The Note Purchase Agreement also includes the following financial covenants, which require that the Company and the Parent Guarantor will not permit: (i) the unencumbered property pool leverage ratio to be greater than 60% at any time; (ii) consolidated total indebtedness, less restricted cash and cash equivalents, to be more than 0.60x consolidated gross asset value at any time; (iii) adjusted EBITDA to be less than 1.50x consolidated fixed charges at any time; (iv) secured indebtedness, in the aggregate at any time, to be more than 40% of consolidated gross asset value; (v) the unsecured debt service coverage to be less than


1.75 to 1.00 at any time; (vi) recourse indebtedness that constitutes secured indebtedness, in the aggregate at any time, to be more than 10% of consolidated gross asset value; or (vii) consolidated tangible net worth of the Company on a consolidated basis with the Parent Guarantor and its subsidiaries to be less than $349,300,00 plus 75% of the equity contributions or sales of capital stock received by the Parent Guarantor, the Company or any of its subsidiaries after May 8, 2014; provided, however, that subject to certain conditions the financial covenants described in (v), (vi) and (vii) above will be removed, amended or otherwise modified to be more or less restrictive if the analogous financial covenants in the Primary Credit Facility are so removed, amended or otherwise modified.

The Note Purchase Agreement contains customary events of default (subject in certain cases to specified cure periods), including but not limited to payment defaults, cross defaults with certain other indebtedness, breaches of covenants and bankruptcy events. In the case of an event of default, the Purchasers may, among other remedies, accelerate the payment of all obligations.

The above summary of the Note Purchase Agreement does not purport to be complete and is qualified in its entirety by reference to the full text of the Note Purchase Agreement.

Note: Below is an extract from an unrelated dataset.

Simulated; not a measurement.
{"material": "amorphous Nb₀.₉Y₀.₁O₂.₄ on InAs", "family": "amorphous insulators on silicon, germanium and other cubic channels", "design": {"channel": "InAs", "host": "Nb", "guest": "Y", "share": 0.1, "nitrogen": 0}, "what": "one periodic stack of amorphous Nb₀.₉Y₀.₁O₂.₄ and InAs(001), with two interfaces", "formula": "In48Nb38Y4As40O113", "method": "A stack is periodic, with two abrupt interfaces on InAs(001), and has no native oxide, interlayer, hydrogen or fixed charge. Both of the channel's faces end in In. The insulator has just enough extra anions to take the electrons of the faces' cut bonds. The insulator was melted and quenched between the faces by the learned potential PET-MAD, with every mass set to 25 u, under restraints that keep the channel whole, its back bonds free of anions, the anions apart and the film unpolarised. Then r²SCAN relaxed it for up to about eight steps at one k-point, with the channel's inner planes held, and lined up the two sides by the potentials at their atoms. The insulator's edges are medians over 6 cells of the glass alone, which PET-MAD quenched and r²SCAN relaxed. They are from PBE0 with 1/ε∞ of exact exchange, in one snapshot of PET-MAD's zero-point and 300 K vibrations. The channel's edges are HSE06's at r²SCAN's lattice, with the valence edge raised as spin–orbit coupling raises r²SCAN's. The code is our DFT code, but for the channel's lattice and spin–orbit shift and the glass's ε∞, which are VASP's.", "check_against_measurements": {"summary": "This method failed its check, against internal photoemission from one group on 12 channels and photoemission from seven groups on silicon. Between channels, a change in the insulator's conduction edge over the channel's valence edge was 0.68 eV off (root mean square), where 0.5 was allowed and predicting no change gives 0.70. A change of insulator was 0.69 eV off for electrons, against 0.64, and 0.87 for holes, against 0.92. Without silica, both were about twice as far off as predicting no change. Against internal photoemission, the conduction edges of insulators other than silica lay 0.5 eV too low on silicon, on average, and 0.5 eV too high on germanium. Barriers for holes were 0.7 eV too high on average, and Al₂O₃'s and HfO₂'s on silicon 0.9 to 2.3 eV too high. Nine of the alloy channels weren't compared, SiGe among them. The channel's gap, which the barrier for electrons subtracts, is unchecked, as are the density, the permittivity and the bonds.", "properties": {}}, "caveats": ["The potential feels no long-range field, and it sets where the ions near the interface end up, and so the interface's dipole. Melting eight pairs again in r²SCAN moved their mean barriers by up to 0.7 eV, and the standard errors leave that out.", "A stack has a gap if r²SCAN gives it over 0.3 eV at its one k-point. The others are averaged in, and the mean is unsound if they are the majority.", "By our own rule, a cell is partly crystallised if its cations' strongest Bragg peak is over half a perfect crystal's. Glassy ones have 0.15 to 0.4 of it, and some lie between.", "The hybrid's gaps of these glasses can miss those of real films by about 2 eV either way. Silica's is 9.9 eV against a measured 8.9 (Afanas'ev and Stesmans, 2000)."], "this_stack": {"electron_barrier_ev": 2.162, "hole_barrier_ev": 3.115, "r2scan_gap_at_one_k_point_ev": 1.189}, "mean_of_all_stacks": {"electron_barrier_ev": 2.143, "hole_barrier_ev": 3.132, "percent_with_a_gap": 100.0}, "partly_crystallised": false, "strongest_bragg_peak_of_the_cations": 0.215, "mean_atom_of_the_channel_faces": {"bonds_to_insulator_anions": 2.562, "bonds_to_insulator_cations": 0.062, "bonds_along_the_face": 0.0, "share_with_under_four_bonds": 0.0}, "largest_force_left_ev_angstrom": 0.154, "quench_ps": 14.1, "structure_from_learned_potential": {"lattice_angstrom": [[12.219, 0.0, 0.0], [0.0, 12.219, 0.0], [0.0, 0.0, 36.692]], "sites_fractional": [["In", 0.969, 0.942, 0.4265], ["In", 0.2793, 0.3212, 0.4247], ["In", 0.994, 0.5255, 0.4062], ["In", 0.2647, 0.7401, 0.4146], ["In", 0.4725, 0.9794, 0.412], ["In", 0.7846, 0.2535, 0.4193], ["In", 0.5119, 0.5346, 0.4185], ["In", 0.7137, 0.7526, 0.4114], ["As", 0.1273, 0.3827, 0.3761], ["As", 0.3683, 0.1472, 0.3835], ["As", 0.1274, 0.8763, 0.3783], ["As", 0.3818, 0.6233, 0.3696], ["As", 0.6316, 0.3779, 0.3825], ["As", 0.8937, 0.115, 0.3781], ["As", 0.6134, 0.8871, 0.367], ["As", 0.8592, 0.6459, 0.3705], ["In", 0.0032, 0.2469, 0.3344], ["In", 0.2471, 0.0077, 0.3364], ["In", 0.0066, 0.7599, 0.3328], ["In", 0.2503, 0.4995, 0.3316], ["In", 0.5052, 0.2566, 0.337], ["In", 0.7589, 0.0102, 0.3331], ["In", 0.4998, 0.7503, 0.3293], ["In", 0.7455, 0.4962, 0.3343], ["As", 0.125, 0.125, 0.2914], ["As", 0.375, 0.375, 0.2914], ["As", 0.125, 0.625, 0.2914], ["As", 0.375, 0.875, 0.2914], ["As", 0.625, 0.125, 0.2914], ["As", 0.875, 0.375, 0.2914], ["As", 0.625, 0.625, 0.2914], ["As", 0.875, 0.875, 0.2914], ["In", 0.0, 0.0, 0.2498], ["In", 0.25, 0.25, 0.2498], ["In", 0.0, 0.5, 0.2498], ["In", 0.25, 0.75, 0.2498], ["In", 0.5, 0.0, 0.2498], ["In", 0.75, 0.25, 0.2498], ["In", 0.5, 0.5, 0.2498], ["In", 0.75, 0.75, 0.2498], ["As", 0.125, 0.375, 0.2081], ["As", 0.375, 0.125, 0.2081], ["As", 0.125, 0.875, 0.2081], ["As", 0.375, 0.625, 0.2081], ["As", 0.625, 0.375, 0.2081], ["As", 0.875, 0.125, 0.2081], ["As", 0.625, 0.875, 0.2081], ["As", 0.875, 0.625,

A copy of the Note Purchase Agreement, including the forms of the Series A Note and Series B Note, is attached as Exhibit 10.1 to this Current Report on Form 8-K and incorporated herein by reference.

Item 9.01. Financial Statements and Exhibits

(d) Exhibits

 

Exhibit
Number

  

Description

10.1*    Note Purchase Agreement dated as of September 1, 2015, among the Company, the Parent Guarantor and the institutions named in Schedule B thereto as purchasers.

 

* Filed herewith


SIGNATURE

Pursuant to the requirements of the Securities Exchange Act of 1934, the registrant has duly caused this report to be signed on its behalf by the undersigned hereunto duly authorized.

 

    TERRENO REALTY CORPORATION
Date: September 8, 2015     By:  

/s/ Jaime J. Cannon

      Jaime J. Cannon
      Executive Vice President and Chief Financial Officer


EXHIBIT INDEX

 

Exhibit
Number

  

Description

10.1*    Note Purchase Agreement dated as of September 1, 2015, among the Company, the Parent Guarantor and the institutions named in Schedule B thereto as purchasers.